Planning for MBCS Data

The use of multi-byte character set (MBCS) data with Oracle, DB2, or IBM® DB2® for z/OS® has specific database considerations, which are covered in the Cúram Third-Party Tools Installation Guide for Windows and Cúram Third-Party Tools Installation Guide for UNIX. However, for MBCS support with DB2 or DB2 for z/OS specific Curam configuration is required, which impacts the behavior of the Data Manager.

Cúram support for MBCS data with DB2 and DB2 for z/OS is enabled out-of-the-box to ensure error-free operation for users with languages requiring MBCS data and for users who find they require MBCS data when copying/pasting data from other applications. This support entails expanding the size of string columns in the database because DB2 column sizes are based on bytes, which is not necessarily the length required when MBCS data is used. This is explained in more detail in the Cúram Third-Party Tools Installation Guide for Windows and Cúram Third-Party Tools Installation Guide for UNIX. However, these default expansion settings may not be appropriate for those using only Western languages (i.e., SBCS data) and you should consider disabling this support or, for MBCS data, reducing the default expansion factor. Whether database expansion is applied by the Data Manager is controlled by the curam.db.multibyte.expansion property in Bootstrap.properties. The amount of expansion (a factor of 1.0 to 4.0) is set with the curam.db.multibyte.default.factor property in Bootstrap.properties. These properties are described in Cúram Configuration Parameters.
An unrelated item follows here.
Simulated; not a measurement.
{"molecule": "AlH(OMe)", "what": "The cross section and rate for the ionisation of hydrido(methoxo)aluminium by electrons, with its polarisability, in the gas", "formula": "CH4AlO", "ligands": {"OMe": "methoxo"}, "about": "Each species is calculated as one molecule in vacuum, in its lowest form found. Molecules are chosen to fill series, and some have never been made.", "series": ["The ions of MH(OMe), in the gas", "The ions of Al(OMe)X, in the gas", "The ions of AlHX, in the gas", "The ions of AlHₙ(OMe), in the gas", "The ions of AlH₂₋ₙ(OMe)ₙ, in the gas", "The ions of AlH(OMe)ₙ, in the gas"], "method": {"structure": "The lowest form found of the neutral, a doublet, from starts that the learned potential OrbMol-v2 proposed. It was relaxed in ωB97X-D3(BJ), in PySCF.", "cross_section": "The binary-encounter-Bethe (BEB) model of Kim and Rudd (Phys. Rev. A 50, 3954), a formula with no fitted constant, on the binding and kinetic energies of Hartree–Fock orbitals from PySCF 2.15.1. Those are in def2-TZVP. The highest level is moved to ωB97M-V's vertical ionisation energy, and the others keep Hartree–Fock's, which are often too deep. The rates depend strongly on those levels, so they're rougher than the peak. It's the total over all the ions that a collision gives, but leaves out excitation followed by autoionisation. Atoms beyond Ne have that basis uncontracted, and SBKJC core potentials, after Huo and Kim (Chem. Phys. Lett. 319, 576). Ionisation from those cores is left out.", "dipole_and_polarisability": "ωB97M-V without its VV10 term, in PySCF, with all electrons in x2c-TZVPPall and diffuse functions. The polarisability is the electronic part alone, from the dipole in small static fields."}, "checks_against_measurements": ["On 21 measured peak cross sections of main-group molecules (organics, etchants and a few radicals), BEB is off by a mean of 1.41 Å² (15.7%), which passes the limit of 20% that was set beforehand, as do its trends. It had no case like this one, so this counts as unchecked.", "The rates, and the cross sections away from the peak, aren't checked.", "On 16 measured polarisabilities (of hydrides, halides, three metallocenes and OsO4), ωB97M-V is off by a mean of 0.31 Å³ (3.6%), which passes the limit of 6% that was set beforehand, as do its trends. It had no case like this one, so this counts as unchecked."], "vertical_ionisation_energy_eV": {"ωB97M-V": 7.6, "PBE0-D3(BJ)": 7.8, "r²SCAN-D4": 7.81, "B2GP-PLYP-D3(BJ)": 7.68, "CCSD(T)": 7.67}, "Hartree–Fock_orbitals_[binding_eV,kinetic_eV,electrons]": [[8.3, 13.7, 1, "moved to the ionisation energy"], [12.0, 49.5, 2], [12.3, 31.6, 2], [12.6, 45.8, 1], [13.6, 16.5, 1], [16.5, 38.7, 2], [16.7, 33.7, 2], [17.6, 41.5, 2], [24.8, 41.9, 2], [35.9, 69.7, 2], [306.7, 436.0, 2], [558.7, 794.4, 2]], "BEB_cross_section_Å²": {"8 eV": 0.0804, "10 eV": 0.491, "12 eV": 0.84, "15 eV": 1.78, "20 eV": 3.46, "30 eV": 5.82, "50 eV": 7.59, "70 eV": 7.89, "100 eV": 7.58, "200 eV": 5.93, "500 eV": 3.45, "1000 eV": 2.08}, "its_peak": {"eV": 69, "Å²": 7.89}, "BEB_rate_coefficient_for_Maxwellian_electrons_m³_per_s": {"kT = 2 eV": {"value": 5.3e-16, "with_the_methods'_highest_and_lowest_ionisation_energies": [4.6e-16, 5.3e-16]}, "kT = 3 eV": {"value": 2.9e-15, "with_the_methods'_highest_and_lowest_ionisation_energies": [2.7e-15, 2.9e-15]}, "kT = 5 eV": {"value": 1.4e-14, "with_the_methods'_highest_and_lowest_ionisation_energies": [1.4e-14, 1.4e-14]}, "kT = 10 eV": {"value": 6.2e-14, "with_the_methods'_highest_and_lowest_ionisation_energies": [6.1e-14, 6.2e-14]}}, "in_ωB97M-V": {"dipole_moment_D": 1.29, "mean_polarisability_Å³": 8.46}, "atoms_in_ωB97X-D3(BJ)_Å": "Al 0.000 0.000 0.000; H -1.468 0.599 0.220; C 2.371 1.035 -1.302; O 1.043 1.028 -0.845; H 2.912 1.875 -0.855; H 2.388 1.156 -2.390; H 2.901 0.109 -1.048", "run_times": ["ωB97X-D3(BJ) relaxations of a neutral species, with its vibrations, and its single points in four functionals and with spin–orbit coupling, and its ions at that structure, its Hartree–Fock orbitals and its dipole in small fields, in PySCF (7 atoms): 197 s on 4 vCPUs (AMD EPYC)."]}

To be 100% sure of no processing errors when processing MBCS data the maximum expansion factor is the default out-of-the-box. However, for many languages and data profiles it's unlikely that every database column character would require MBCS data or that all characters would require the maximum size of 4 bytes. Since there is a cost associated with using the maximum expansion factor in terms of disk space used, network overhead, memory utilization, buffer pool performance, CPU utilization, etc., it is best to use an expansion factor that balances resource utilization and performance while avoiding or minimizing the possibility of application errors caused by data overruns. There are no strict rules for achieving a balance between resource utilization and the possibility of application errors; but, some considerations can help you choose a reasonable expansion factor and your testing should confirm your choice.
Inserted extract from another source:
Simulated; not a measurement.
{"formula": "C18H13N3O3", "space_group": "P-1", "property": "electric field gradients and quadrupole couplings", "method": {"name": "r²SCAN+rVV10", "program": "dft", "known_error": "In our tests on 74 crystals, 83 quadrupole couplings of various elements lay typically 10% from the measured ones, and within 25% four times in five, though small ones can be far off."}, "notes": ["The gradients are for atoms at rest. Vzz is the tensor's principal value of largest size. A coupling is the size of eQVzz/h, for the isotope's tabulated quadrupole moment Q (Stone, IAEA, INDC(NDS)-0833, 2021). A site's number counts its element's sites in the structure's order.", "Our tests had no ²H, and no ¹⁴N in a molecule. Where water or a CH₃, NH₃ or NH₄ group turns, a measured coupling is an average, and can be far smaller."], "caution": "The crystal's structure or ground state is in some doubt; see the notes after the results.", "values": {"sites": {"C1": {"Vzz_1e21_V_per_m2": 2.1, "asymmetry": 0.48}, "C2": {"Vzz_1e21_V_per_m2": -3.46, "asymmetry": 0.42}, "C3": {"Vzz_1e21_V_per_m2": 3.42, "asymmetry": 0.21}, "C4": {"Vzz_1e21_V_per_m2": 1.0, "asymmetry": 0.33}, "C5": {"Vzz_1e21_V_per_m2": 2.44, "asymmetry": 0.2}, "C6": {"Vzz_1e21_V_per_m2": 2.72, "asymmetry": 0.28}, "C7": {"Vzz_1e21_V_per_m2": 3.22, "asymmetry": 0.23}, "C8": {"Vzz_1e21_V_per_m2": 3.58, "asymmetry": 0.38}, "C9": {"Vzz_1e21_V_per_m2": 2.37, "asymmetry": 0.31}, "C10": {"Vzz_1e21_V_per_m2": 2.66, "asymmetry": 0.25}, "C11": {"Vzz_1e21_V_per_m2": 3.2, "asymmetry": 0.23}, "C12": {"Vzz_1e21_V_per_m2": 3.22, "asymmetry": 0.11}, "C13": {"Vzz_1e21_V_per_m2": 3.12, "asymmetry": 0.07}, "C14": {"Vzz_1e21_V_per_m2": 3.11, "asymmetry": 0.23}, "C15": {"Vzz_1e21_V_per_m2": 3.18, "asymmetry": 0.24}, "C16": {"Vzz_1e21_V_per_m2": 3.37, "asymmetry": 0.22}, "C17": {"Vzz_1e21_V_per_m2": -3.08, "asymmetry": 0.62}, "C18": {"Vzz_1e21_V_per_m2": 3.19, "asymmetry": 0.29}, "H1": {"Vzz_1e21_V_per_m2": 2.86, "asymmetry": 0.07, "isotope": "2H", "quadrupole_coupling_size_MHz": 0.197, "highest_NQR_line_MHz": 0.151}, "H2": {"Vzz_1e21_V_per_m2": 2.01, "asymmetry": 0.28, "isotope": "2H", "quadrupole_coupling_size_MHz": 0.139, "highest_NQR_line_MHz": 0.114}, "H3": {"Vzz_1e21_V_per_m2": 2.85, "asymmetry": 0.06, "isotope": "2H", "quadrupole_coupling_size_MHz": 0.197, "highest_NQR_line_MHz": 0.151}, "H4": {"Vzz_1e21_V_per_m2": 2.81, "asymmetry": 0.07, "isotope": "2H", "quadrupole_coupling_size_MHz": 0.194, "highest_NQR_line_MHz": 0.149}, "H5": {"Vzz_1e21_V_per_m2": 2.66, "asymmetry": 0.07, "isotope": "2H", "quadrupole_coupling_size_MHz": 0.184, "highest_NQR_line_MHz": 0.141}, "H6": {"Vzz_1e21_V_per_m2": 2.95, "asymmetry": 0.09, "isotope": "2H", "quadrupole_coupling_size_MHz": 0.204, "highest_NQR_line_MHz": 0.158}, "H7": {"Vzz_1e21_V_per_m2": 2.75, "asymmetry": 0.06, "isotope": "2H", "quadrupole_coupling_size_MHz": 0.19, "highest_NQR_line_MHz": 0.146}, "H8": {"Vzz_1e21_V_per_m2": 2.94, "asymmetry": 0.07, "isotope": "2H", "quadrupole_coupling_size_MHz": 0.203, "highest_NQR_line_MHz": 0.156}, "H9": {"Vzz_1e21_V_per_m2": 2.77, "asymmetry": 0.07, "isotope": "2H", "quadrupole_coupling_size_MHz": 0.192, "highest_NQR_line_MHz": 0.147}, "H10": {"Vzz_1e21_V_per_m2": 2.84, "asymmetry": 0.07, "isotope": "2H", "quadrupole_coupling_size_MHz": 0.196, "highest_NQR_line_MHz": 0.151}, "H11": {"Vzz_1e21_V_per_m2": 2.92, "asymmetry": 0.05, "isotope": "2H", "quadrupole_coupling_size_MHz": 0.202, "highest_NQR_line_MHz": 0.154}, "H12": {"Vzz_1e21_V_per_m2": 2.85, "asymmetry": 0.04, "isotope": "2H", "quadrupole_coupling_size_MHz": 0.197, "highest_NQR_line_MHz": 0.15}, "H13": {"Vzz_1e21_V_per_m2": 2.86, "asymmetry": 0.04, "isotope": "2H", "quadrupole_coupling_size_MHz": 0.198, "highest_NQR_line_MHz": 0.151}, "O1": {"Vzz_1e21_V_per_m2": 13.0, "asymmetry": 0.29, "isotope": "17O", "quadrupole_coupling_size_MHz": 8.07, "highest_NQR_line_MHz": 2.38}, "O2": {"Vzz_1e21_V_per_m2": -22.3, "asymmetry": 0.65, "isotope": "17O", "quadrupole_coupling_size_MHz": 13.8, "highest_NQR_line_MHz": 3.88}, "O3": {"Vzz_1e21_V_per_m2": -22.0, "asymmetry": 0.71, "isotope": "17O", "quadrupole_coupling_size_MHz": 13.6, "highest_NQR_line_MHz": 3.78}, "N1": {"Vzz_1e21_V_per_m2": -8.03, "asymmetry": 0.44, "Vzz_axis": "at 42° to its shortest bond (to C)", "isotope": "14N", "quadrupole_coupling_size_MHz": 3.97, "highest_NQR_line_MHz": 3.42}, "N2": {"Vzz_1e21_V_per_m2": -10.4, "asymmetry": 0.11, "Vzz_axis": "at 41° to its shortest bond (to C)", "isotope": "14N", "quadrupole_coupling_size_MHz": 5.13, "highest_NQR_line_MHz": 3.99}, "N3": {"Vzz_1e21_V_per_m2": -2.43, "asymmetry": 0.15, "Vzz_axis": "at 61° to its shortest bond (to O)", "isotope": "14N", "quadrupole_coupling_size_MHz": 1.2, "highest_NQR_line_MHz": 0.945}}}, "structure": {"cell": {"a": 7.01, "b": 7.857, "c": 14.589, "alpha": 80.85, "beta": 85.69, "gamma": 62.08}, "sites": [["C", "2i", 0.1545, 0.0743, 0.2331], ["C", "2i", 0.1647, 0.9347, 0.1802], ["C", "2i", 0.1746, 0.0312, 0.3275], ["C", "2i", 0.1992, 0.7487, 0.2232], ["C", "2i", 0.2025, 0.8488, 0.3748], ["C", "2i", 0.2119, 0.7058, 0.3229], ["C", "2i", 0.2189, 0.8087, 0.4724], ["C", "2i", 0.2263, 0.6055, 0.1674], ["C", "2i", 0.2306, 0.5293, 0.3726], ["C", "2i", 0.2357, 0.6357, 0.5186], ["C", "2i", 0.2475, 0.5282, 0.9444], ["C", "2i", 0.2402, 0.4958, 0.4682], ["C", "2i", 0.2669, 0.4305, 0.7905], ["C", "2i", 0.2742, 0.3833, 0.8876], ["C", "2i", 0.2878, 0.2962, 0.7346], ["C", "2i", 0.3054, 0.1975, 0.9276], ["C", "2i", 0.3189, 0.1135, 0.7765], ["C", "2i", 0.3289, 0.0617, 0.8725], ["H", "2i", 0.1334, 0.2131, 0.196], ["H", "2i", 0.1628, 0.8665, 0.0613], ["H", "2i", 0.1683, 0.1372, 0.3688], ["H", "2i", 0.2187, 0.9162, 0.5106], ["H", "2i", 0.2242, 0.6704, 0.9096], ["H", "2i", 0.2391, 0.4166, 0.3359], ["H", "2i", 0.2608, 0.4591, 0.199], ["H", "2i", 0.2509, 0.6072, 0.5935], ["H", "2i", 0.248, 0.5725, 0.7596], ["H", "2i", 0.2548, 0.3582, 0.5041], ["H", "2i", 0.2833, 0.3282, 0.6598], ["H", "2i", 0.3077, 0.1623, 1.0023], ["H", "2i", 0.3557, 0.917, 0.9024], ["O", "2i", 0.1414, 0.986, 0.0887], ["O", "2i", 0.3396, 0.0185, 0.6329], ["O", "2i", 0.3745, 0.8092, 0.7551], ["N", "2i", 0.2178, 0.6439, 0.077], ["N", "2i", 0.2493, 0.4907, 0.0338], ["N", "2i", 0.3452, 0.9715, 0.7174]], "relaxed_in": "r²SCAN+rVV10", "starting_structure": "a measured one from the Crystallography Open Database"}, "ground_state": {"method": "r²SCAN+rVV10", "program": "dft", "energy_above_hull_meV_per_atom": 329, "magnetic_order": "none"}, "notes_on_the_results": {"notes": ["By Löwdin's projections, N1's p orbital along the axis of Vzz holds 1.49 electrons, and the two across it 1.14 each on average; N2's p orbital along the axis of Vzz holds 1.57 electrons, and the two across it 1.08 each on average; N3's p orbital along the axis of Vzz holds 1.13 electrons, and the two across it 1.06 each on average. These counts move charge from anions to cations, so they compare only between sites with like neighbours, and to about 0.03 electron. In our tests such counts followed large changes of a gradient, but not always those of about 10%.", "The remaining notes are on the crystal's structure and ground state.", "Its volume ends 8% smaller than in the measured structure from which it began. The calculation leaves out thermal and zero-point expansion.", "In our tests on crystals of molecules, so narrow a gap in r²SCAN+rVV10 was typically 25 to 40% narrower than HSE06's, which may itself be too narrow."]}, "run_times": {"this_property": ["r²SCAN+rVV10 single point with electric field gradients (74 atoms, 72 k-points): 41 s on 16 vCPUs (Intel Xeon).", "r²SCAN+rVV10 single point (74 atoms, 72 k-points): 2.3 min on 16 vCPUs (Intel Xeon).", "Together these used 47 vCPU-minutes."]}}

Depending on your language, locale, and encoding the number of required MBCS characters will vary. For instance, if you are using English with only a few special characters (e.g. smart quotes) you will require very little expansion. Or, if you are using a language that shares the Latin alphabet with some additional characters (e.g. German) then you will need more space for MBCS data. A language (e.g. Chinese) that utilizes characters at the higher end of the Unicode range will require more space per character, which needs to be tempered by the number of characters required per word; i.e., the language may convey more information in each character than a typical Latin alphabetic character. In other words, consider the average bytes required per character, word, etc. Typically this average is only a rough estimate because, as studies have shown, character usage can vary depending on a number of factors; e.g. data context, data that is more numeric (phone numbers), versus more textual data (names) and even free-form comments. So, some additional safety factor should be considered in choosing your expansion factor.
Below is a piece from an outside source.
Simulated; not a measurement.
{"formula": "RbPbAs", "space_group": "P6_3mc", "property": "refractive index and optical absorption", "method": {"name": "r²SCAN+rVV10 by independent particles, moved to HSE06's gap, without excitons, local fields, phonons or spin–orbit coupling", "program": "dft", "known_error": "In our test on PbTe, whose gap spin–orbit coupling nearly closes, this method falsely made it a solar cell of 28% efficiency."}, "notes": ["The onsets share the error of HSE06's gap. In our tests on 56 compounds of Tl, Pb or Bi, HSE06 without spin–orbit coupling missed the measured gap by 0.5 eV on average, and was usually too wide.", "Coordinates of k are in the reciprocal axes of the conventional cell.", "The remaining notes are on the crystal's structure and ground state.", "The ground state's two gaps alone don't show whether spin–orbit coupling has inverted the bands.", "Without spin–orbit coupling, the gap in r²SCAN+rVV10 of a compound of Pb, Bi or Po can be far wider than the real one, as it is in PbTe and Bi₂Te₃.", "With spin–orbit coupling a gap in r²SCAN+rVV10 is usually too narrow, unless the bands are inverted, so it needn't be nearer the real one than the gap without."], "caution": "Some of these results are doubtful; see the notes after them.", "values": {"refractive_index_at_long_wavelengths": 3.27, "electronic_permittivity": 10.7, "refractive_index_at_589_nm": 3.79, "refractive_index_at_589_nm_by_polarisation": {"across c": 4.15, "along c": 2.95}, "birefringence_at_long_wavelengths": 0.466, "birefringence_at_589_nm": 1.191, "abbe_number": null, "onset_of_direct_absorption_at_1_per_μm_eV": 0.86, "onset_above_band_gap_eV": 0.2, "onset_of_direct_absorption_at_10_per_μm_eV": 1.65, "direct_absorption_at_589_nm_per_μm": 25, "efficiency_of_an_ideal_solar_cell_0.5_μm_thick_by_direct_absorption_percent": 18.2}, "structure": {"cell": {"a": 4.307, "c": 12.937}, "sites": [["Rb", "2b", "1/3", "2/3", 0], ["Pb", "2a", 0, 0, 0.2221], ["As", "2b", "1/3", "2/3", 0.3256]], "relaxed_in": "r²SCAN+rVV10", "starting_structure": "a calculated one, made by putting other elements into a structure from the Materials Project or the Crystallography Open Database and relaxing it with the learned potential PET-OMat"}, "ground_state": {"method": "r²SCAN+rVV10", "program": "dft", "energy_above_hull_meV_per_atom": 0, "magnetic_order": "none"}, "notes_on_the_results": {"notes": ["Spin–orbit coupling takes much of HSE06's least direct gap, so this spectrum, which lacks it, may be far from the real one.", "Every transition is moved up by 0.11 eV, which makes the least direct gap 0.86 eV, as in HSE06. The band gap in HSE06 is 0.66 eV, and without phonons nothing is absorbed between the two.", "The transition across r²SCAN+rVV10's least direct gap, at a point near k = (0.03, 0.03, 0), is allowed: its Kane energy 2|p|²/m is 2.14 eV, as a mean over polarisations (1.8 across c and 2.9 along c).", "Up to 8 eV, the mean ε₂, smoothed by 0.1 eV, has peaks of 15 at 3.3 eV and 2.4 at 7.0 eV.", "Light of 589 nm lies above the direct gap, so the index there is the real part of a complex one, which we haven't tested and which can change fast with the wavelength. The mean index doesn't rise from 656 nm to 486, where it is 3.71 and 3.39, so it has no Abbe number.", "Sunlight (AM1.5G) offers 61.1 mA/cm² above the band gap of 0.66 eV, of which a film 500 nm thick on a mirror, with no reflection at its front, absorbs 51.5 by direct transitions. With only the radiative loss of a perfect absorber with that gap, a film's efficiency would be 18.2%.", "Spin–orbit coupling, which is left out, narrows the least direct gap by 0.38 eV, and may move the onsets by as much. A solar cell's efficiency could be far from this one.", "Spin–orbit coupling may invert these bands, which would make this spectrum's edge false."]}, "run_times": {"this_property": ["HSE06 single point with band energies (6 atoms, 147 k-points, bands at 4 k-points): 30 s on 16 vCPUs (Intel Xeon).", "r²SCAN+rVV10 single point with independent-particle optics (6 atoms, 192 k-points, 75 bands, k·p interpolation between the k-points): 37 s on 4 vCPUs (Intel Xeon).", "r²SCAN+rVV10 single point with independent-particle optics (6 atoms, 192 k-points, 1 k-point for the optics, 11 empty bands): 23 s on 4 vCPUs (Intel Xeon).", "Together these used 12 vCPU-minutes."]}}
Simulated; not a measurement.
{"formula": "CuSbS2", "space_group": "Pnma", "property": "the electronic and static permittivities, Born charges and optical vibrations at Γ", "method": {"name": "the dielectric response, starting from the crystal as relaxed in RPBE", "program": "our DFT code", "run_in": "RPBE", "as_run": ["Our DFT code calculated the response to a field and the vibrations at Γ by perturbation theory in RPBE, for the relaxed crystal."], "by_quantity": ["birefringence: RPBE, of the electrons alone, at long wavelengths; in size", "refractive index: RPBE, of the electrons alone, at long wavelengths"], "in_general": "Perturbation theory gives the electronic permittivity and, except in most magnets, the Born charges. Where it can't take the ground state's functional, another stands in. Harmonic vibrations give the ions' part. Against measurements, r²SCAN's electronic permittivity was typically 5% off (HSE06's 2%), at worst 31% high or 66% low, and the top frequency 3%. Across 120 crystals, r²SCAN's static permittivity was typically 4% off below 20, and 21% above. Our DFT code gives the electrons' response and force constants. A repeat uses VASP. Our own scripts take slopes where runs give only forces or Berry phases, impose symmetry and sum rules, find the modes, and apply Gonze and Lee's formulas.", "caveats": ["In our tests r²SCAN's ε∞ was 7% above measurement in GaAs, but 29% in Cu₂O, whose band edge has d states."]}, "notes": ["Our DFT code calculated the response to a field and the vibrations at Γ by perturbation theory in RPBE, for the relaxed crystal."], "caution": "Some of these results are doubtful; see the notes after them.", "structure": {"cell": {"a": 6.23, "b": 3.881, "c": 14.818}, "sites": [["Cu", "4c", 0.2586, 0.25, 0.1718], ["Sb", "4c", 0.2586, 0.25, 0.9325], ["S", "4c", 0.1322, 0.25, 0.3217], ["S", "4c", 0.3679, 0.25, 0.5985]], "relaxed_in": "RPBE", "starting_structure": "a measured one from the Crystallography Open Database"}, "values": {"electronic_permittivity": 13.11, "static_permittivity": 24.0, "refractive_index": 3.621, "birefringence": 0.28, "lowest_optical_vibration_at_Γ_in_cm⁻¹": 30, "highest_vibration_at_Γ_without_the_longitudinal_shift_in_cm⁻¹": 311, "highest_vibration_at_Γ_with_the_longitudinal_shift_in_cm⁻¹": 318}, "notes_on_the_results": {"notes": ["Electronic permittivity ε∞, with the ions held: 12.22 along a, 14.26 along b and 12.86 along c, with a mean of 13.11. Well below the gap and above the vibrations, the mean gives a refractive index of 3.621, and the birefringence is 0.280. Light that passes straight through the layers has indices of 3.496 and 3.776, which differ by 0.280. In RPBE, whose gaps are usually too narrow, the least direct gap is only 0.79 eV, so the index and the figures that follow from it may be too large. In our tests r²SCAN's ε∞ was 7% above measurement in GaAs, but 29% in Cu₂O, whose band edge has d states.", "Born charges in e, as means over directions: Cu +0.85 (principal values +0.64, +0.93 and +0.99), Sb +3.36 (principal values +1.56, +3.61 and +4.91), S1 −1.96 (principal values −3.74, −1.48 and −0.65), S2 −2.26 (principal values −2.66, −2.16 and −1.95).", "Static permittivity, with the ions free and the cell held: 14.9 along a, 38.8 along b and 18.4 along c, with a mean of 24.0. For a field straight across the layers it is 18.4. Of the 10.9 that the ions add to the mean, 4.16 comes from the vibration at 59 cm⁻¹ (kinetic energy 49% Cu, 41% Sb and 10% S), 3.89 from that at 179 cm⁻¹ (72% S and 19% Cu) and 1.37 from that at 156 cm⁻¹ (79% S and 21% Sb). The polar vibrations' mean frequency, weighted by what each adds and taken over inverse squares, is 87 cm⁻¹.", "Optical vibrations at Γ, without the longitudinal shift, run from 30 to 311 cm⁻¹, and number 45. The lowest one's kinetic energy is 75% Sb and 15% S, and the highest one's 87% S and 13% Sb. With the field that a long polar wave brings, the highest frequency in any direction is 318 cm⁻¹."], "on_the_method": {"caveats": ["In RPBE, whose gaps are usually too narrow, the least direct gap is only 0.79 eV, so the index and the figures that follow from it may be too large."]}}, "run_times": {"this_calculation": ["Our DFT code, RPBE DFPT Γ-point phonons, permittivity and Born charges with their ground state (16 atoms, 112 k-points, 1,296-point k-mesh for the field's response in a reduced basis): 6.4 min on 16 vCPUs (AMD EPYC)."]}}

You also have the ability to control the expansion factor at a more fine-grained level in the modeling environment by specifying theMultibyte_Expansion_Factor option for a string domain and/or entity string attribute, which may be appropriate for your customizations. See the Cúram Modeling Reference Guide for more information on setting these options. You may need to set these fine-grained expansions at this level due to various limits within DB2 and DB2 for z/OS regarding the size of rows, indexes, etc. that can be exceeded by large expansion factors (see the relevant DB2 or DB2 for z/OS SQL reference for more information on these limits).